In a recent post I noted an Irish sense of the word gentle meaning ‘enchanted or visited by fairies’, used in Charles McGlinchey’s book The Last of the Name. That book also features the unusual word spey:

I think it would be a descendant of these Dohertys of Keenagh who was a great harp player, the best in Ireland. One Christmas market he was going to the fair of Carn, but his stepmother, who could spey [foresee] and read the planets, advised him not to go for there was blood over his head. When he insisted on going, she killed a rooster and sprinkled the blood over him.

On his way to Carn, a fight broke out between Catholics and Protestants; Doherty stabbed a man and had to leave the country. His stepmother’s spey proved accurate. Though glossed in the original as ‘foresee’, the verb spey is closer to ‘foretell’: more clairvoyance than prediction.

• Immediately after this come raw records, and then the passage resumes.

at any temperature that the paper tried, unless one foreign solid stayed favoured. The figures are rev-vdW-DF2's. Its new cases are too few for a pass. Of 6 processes that grew the metal, it grew it in 3, but all of those are just old cases with one more dose. In 6 that grew an oxide or a nitride, it grew no metal, but nothing else either. For 7 precursors, its temperatures of decomposition were a mean 226 K from the published ones (43% of the absolute temperature; +162 K with its sign), or 123 K (24%; +37 K) if their carbon can become graphite, against 85 K for guessing their median. Many of the published ones are only upper bounds, and one is disputed. On the old cases, which are no test of the changes, it grew the metal in 19 of the 24 that did (RPBE in 4, and rev-vdW-DF2 in 1 if every adsorbate crowds every other), and wrongly in 3 of the 11 that didn't. It was off by 78 K (16%; +58 K) in 18 lowest reported temperatures of growth, against 47 K for guessing, and by 267 K (50%; +255 K) in 8 of decomposition, or 126 K (24%; +37 K) with graphite, against 86 K. Temperatures outside 50 to 650 °C count as those ends, and without graphite 9 of the 15 precursors didn't decompose below 650 °C. Most of the processes that grew the metal burn the ligands of Ru, Rh or Ir, and none confirms the model's growth from a chloride, or of a silicide or an aluminide.", "Against the tabulated enthalpies of 26 whole reactions of 12 precursors (halides, carbonyls and RuO₄), for each molecule of precursor, the mean absolute error was 1.57 eV (47% of the mean size) in rev-vdW-DF2, 1.59 (47%) in r²SCAN+rVV10, 1.94 (57%) in optB88-vdW and 1.76 (52%) in RPBE. Every one was 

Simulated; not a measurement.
{"series": "Loss of Br from MOBr3 as a radical, in the gas", "what_changes": "the central atom, M", "about": "These values are gathered from the members' own records, and the series may have further members that aren't given here. A pair of members is compared in the methods that have both. The methods disagree on it if two put it in opposite orders, each by more than any stated margin, and it's otherwise too close to tell if one is within that margin. Signs are counted likewise. A percentage is null where the mean size is within the margin. Agreement between methods doesn't show that they're right.", "quantities": [{"quantity": "the reaction's enthalpy at 298 K, in kJ/mol", "methods_and_checks": ["Single points, in Gaussian bases, on PBE0-D3(BJ) structures, with shared vibrational and spin–orbit terms. CCSD(T) is in a triple-zeta basis, with MP2's correction to quadruple zeta. A member may never have been made. The check that follows covers only the members that are marked as within it. On 30 measured transition metals' bond enthalpies (nearly all to F, Cl or methyl, and none of them to Zr or Hf), ωB97M-V is off by a mean of 18 kJ/mol (4.8%), and passes the marks that were set beforehand."], "members": [{"member": "VOBr3", "note": "It's within the check. ωB97M-V's reaction energy is 42 kJ/mol below CCSD(T)'s 280 (both electronic), so the main value is unsure.", "ωB97M-V": 219.9, "PBE0-D3(BJ)": 250.8, "r²SCAN-D4": 295.2, "ωB97M(2)": 298.3, "CCSD(T)": 261.6}, {"member": "NbOBr3", "ωB97M-V": 350.3, "PBE0-D3(BJ)": 369.2, "r²SCAN-D4": 383.2, "ωB97M(2)": 370.7, "CCSD(T)": 366.3}, {"member": "MoOBr3", "note": "It's within the check.", "ωB97M-V": 244.7, "PBE0-D3(BJ)": 268.6, "r²SCAN-D4": 291.4, "ωB97M(2)": 271.5, "CCSD(T)": 261.5}], "agreement": {"margin": 4.0, "all methods": {"on_each_member's_sign": {"agree": 3, "disagree": 0}, "on_each_pair's_order": {"agree": 2, "disagree": 1}}, "PBE0-D3(BJ) against ωB97M-V": {"on_each_member's_sign": {"agree": 3, "disagree": 0}, "on_each_pair's_order": {"agree": 3, "disagree": 0}, "mean_difference": 24.6, "mean_absolute_difference_as_percent_of_the_mean_size": 9.0, "mean_absolute_difference_in_changes_between_members_as_percent_of_their_mean_size": 9.2}, "r²SCAN-D4 against ωB97M-V": {"on_each_member's_sign": {"agree": 3, "disagree": 0}, "on_each_pair's_order": {"agree": 2, "disagree": 0, "too_close_to_tell": 1}, "mean_difference": 51.6, "mean_absolute_difference_as_percent_of_the_mean_size": 19.0, "mean_absolute_difference_in_changes_between_members_as_percent_of_their_mean_size": 32.5}, "ωB97M(2) against ωB97M-V": {"on_each_member's_sign": {"agree": 3, "disagree": 0}, "on_each_pair's_order": {"agree": 2, "disagree": 1}, "mean_difference": 41.9, "mean_absolute_difference_as_percent_of_the_mean_size": 15.4, "mean_absolute_difference_in_changes_between_members_as_percent_of_their_mean_size": 44.5}, "CCSD(T) against ωB97M-V": {"on_each_member's_sign": {"agree": 3, "disagree": 0}, "on_each_pair's_order": {"agree": 2, "disagree": 0, "too_close_to_tell": 1}, "mean_difference": 24.8, "mean_absolute_difference_as_percent_of_the_mean_size": 9.1, "mean_absolute_difference_in_changes_between_members_as_percent_of_their_mean_size": 19.7}}}, {"quantity": "the length of the bond that breaks, in Å", "methods_and_checks": ["Relaxed in PBE0-D3(BJ), in the DFT code. On 33 measured gas-phase bond lengths, PBE0-D3(BJ) is off by a mean of 0.009 Å (0.5%), and passes the marks that were set beforehand."], "members": [{"member": "VOBr3", "PBE0-D3(BJ)": 2.276}, {"member": "NbOBr3", "PBE0-D3(BJ)": 2.422}, {"member": "MoOBr3", "PBE0-D3(BJ)": 2.392}]}]}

2.753, 6.789], [1.918, 4.086, 4.852], [0.026, 5.454, 0.96], [0.011, 6.78, 2.901], [1.921, 8.149, 2.898], [1.898, 9.547, 0.988], [0.003, 5.441, 4.843], [0.011, 6.783, 6.784], [1.926, 8.15, 6.793], [1.944, 9.465, 4.845], [3.817, 0.034, 0.955], [3.828, 1.362, 2.902], [5.765, 2.695, 2.954], [5.783, 4.038, 0.983], [3.812, 10.856, 4.812], [3.83, 1.356, 6.774], [5.783, 2.723, 6.769], [5.763, 4.083, 4.854], [3.814, 5.347, 1.113], [3.829, 6.77, 2.955], [5.76, 8.101, 2.885], [5.783, 9.542, 0.975], [3.837, 5.439, 4.89], [3.831, 6.777, 6.817], [5.757, 8.105, 6.797], [5.735, 9.463, 4.839], [0.025, 0.024, 8.729], [0.011, 1.378, 10.644], [1.922, 2.734, 10.661], [1.919, 4.078, 8.73], [0.029, 0.022, 12.602], [0.003, 1.378, 14.563], [1.9, 2.747, 14.545], [1.916, 4.072, 12.601], [0.027, 5.453, 8.728], [0.013, 6.78, 10.666], [1.921, 8.149, 10.664], [1.917, 9.501, 8.729], [0.002, 5.433, 12.596], [0.003, 6.778, 14.535], [1.927, 8.134, 14.531], [1.941, 9.477, 12.601], [3.817, 0.003, 8.745], [3.828, 1.357, 10.665], [5.76, 2.698, 10.688], [5.762, 4.076, 8.734], [3.815, 10.863, 12.58], [3.838, 1.357, 14.544], [5.782, 2.742, 14.541], [5.767, 4.07, 12.599], [3.814, 5.443, 8.738], [3.829, 6.775, 10.663], [5.762, 8.099, 10.666], [5.765, 9.498, 8.734], [3.84, 5.422, 12.587], [3.839, 6.769, 14.511], [5.756, 8.117, 14.566], [5.741, 9.475, 12.607], [0.0, -0.023, 16.452], [-0.0, 1.349, 18.351], [1.909, 2.696, 18.371], [1.921, 4.085, 16.472], [-0.0, 0.051, 20.296], [0.001, 1.363, 22.26], [1.923, 2.721, 22.264], [1.898, 4.034, 20.3], [0.002, 5.439, 16.474], [-0.0, 6.788, 18.404], [1.917, 8.147, 18.404], [1.921, 9.484, 16.464], [0.001, 5.432, 20.327], [0.001, 6.792, 22.263], [1.805, 8.253, 22.259], [1.898, 9.543, 20.309], [3.841, -0.028, 16.496], [3.842, 1.351, 18.402], [5.773, 2.699, 18.369], [5.761, 4.085, 16.467], [3.841, 0.009, 20.339], [3.841, 1.358, 22.272], [5.76, 2.72, 22.261], [5.784, 4.034, 20.299], [3.839, 5.438, 16.435], [3.841, 6.789, 18.348], [5.765, 8.147, 18.413], [5.761, 9.484, 16.477], [3.841, 5.323, 20.165], [3.841, 6.781, 22.227], [5.877, 8.251, 22.259], [5.784, 9.543, 20.314], [-0.0, 0.031, 24.214], [-0.001, 1.358, 26.133], [1.903, 2.694, 26.133], [1.902, 4.048, 24.216], [0.002, 0.031, 28.051], [0.008, 1.361, 30.006], [1.922, 2.728, 30.006], [1.902, 4.048, 28.05], [0.0, 5.44, 24.202], [-0.001, 6.788, 26.136], [1.918, 8.147, 26.136], [1.903, 9.53, 24.218], [0.003, 5.44, 28.07], [0.01, 6.796, 30.008], [1.803, 8.271, 30.017], [1.902, 9.532, 28.05], [3.841, 0.004, 24.203], [3.842, 1.356, 26.136], [5.78, 2.698, 26.131], [5.78, 4.049, 24.212], [3.84, 0.002, 28.069], [3.833, 1.357, 30.0], [5.761, 2.701, 29.986], [5.781, 4.048, 28.051], [3.841, 5.345, 24.301], [3.842, 6.785, 26.136], [5.765, 8.15, 26.129], [5.779, 9.53, 24.214], [3.839, 5.344, 27.97], [3.831, 6.79, 30.04], [5.878, 8.238, 29.983], [5.781, 9.532, 28.043]]}, "run_times": ["r²SCAN+rVV10 relaxation of a strained layer in VASP, 2 runs (32 atoms): 726 to 734 s each on 16 vCPUs (AMD EPYC).", "r²SCAN and HSE06 levels of a strained layer in VASP, 2 runs (32 atoms): 373 to 751 s each on 16 vCPUs (AMD EPYC).", "r²SCAN levels of a strained layer, without and with spin–orbit coupling, in VASP, 2 runs (32 atoms): 277 to 279 s each on 16 vCPUs (AMD EPYC).", "r²SCAN relaxation of the superlattice in VASP (128 atoms): 712 s on 60 vCPUs (Intel Xeon)."]}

0.6566, 0.0827, 0.8727], ["O", 0.3218, 0.9768, 0.845], ["Pr", 0.5641, 0.8569, 0.6772], ["Pr", 0.3052, 0.9613, 0.6777], ["N", 0.2344, 0.9422, 0.7397], ["Pr", 0.0182, 0.2372, 0.6758], ["O", 0.8971, 0.5115, 0.7445], ["O", 0.5988, 0.2304, 0.8537], ["O", 0.9954, 0.4323, 0.899], ["O", 0.367, 0.1872, 0.8923]]}, "definitions": "The barrier for holes is the channel's valence edge less the insulator's, and that for electrons is the insulator's conduction edge less the channel's. By our own rule, the glass's valence edge passes over one filled level for every 20 anions, which in oxides usually puts it 0.2 to 0.7 eV under the highest, and with nitrogen can put it further. Its conduction edge passes over up to as many empty levels that are spread over fewer than ten atoms.", "run_times": ["r²SCAN and HSE06 on the channel's crystal in our DFT code (4 atoms): 11 s on 16 vCPUs (Intel Xeon).", "melt, quench and vibrations of the glass with PET-MAD, 6 runs (98 atoms): 1,657 to 2,570 s each on 4 vCPUs (AMD EPYC).", "r²SCAN relaxation of the glass in our DFT code, 6 runs (98 atoms): 226 to 1,152 s each on 16 vCPUs (Intel Xeon).", "levels of the glass in our DFT code, once with HSE06 and twice with dielectric-dependent PBE0, 6 runs (98 atoms): 618 to 1,307 s each on 16 vCPUs (Intel Xeon).", "melt and quench of the insulator on the channel with PET-MAD, 10 runs (280 atoms): 1,092 to 2,115 s each on 16 vCPUs (AMD EPYC).", "r²SCAN relaxation of the stack in our DFT code, 10 runs (370 atoms): 598 to 1,715 s each on 16 vCPUs (Intel Xeon)."]}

Also spelled spae (which is how most dictionaries list it, if they do), or spay, the word entered English from Old Norse spá around the 14th century and throughout its history has been in mainly Scottish use. I’m not sure of the connection, if there is one, to spy, which comes from the Indo-European root spek- ‘observe’.

The Dictionary of the Scots Language shows how spae may be used intransitively (‘spae nae mair about uncannie things’) and transitively (‘spaeing folk’s fortunes’). Robert Burns used it thus in ‘Halloween’:

Ye little skelpie limmer’s face!
How daur you try sic sportin’,
As seek the foul Thief ony place,
For him to spae your fortune!

The verb gave rise to a noun, spae ‘prediction, prophecy, omen’, which is in much rarer use. The OED cites Sabine Baring-Gould’s Iceland: its scenes and sagas (1863): ‘The Finns’ spae is come true, so here we shall settle.’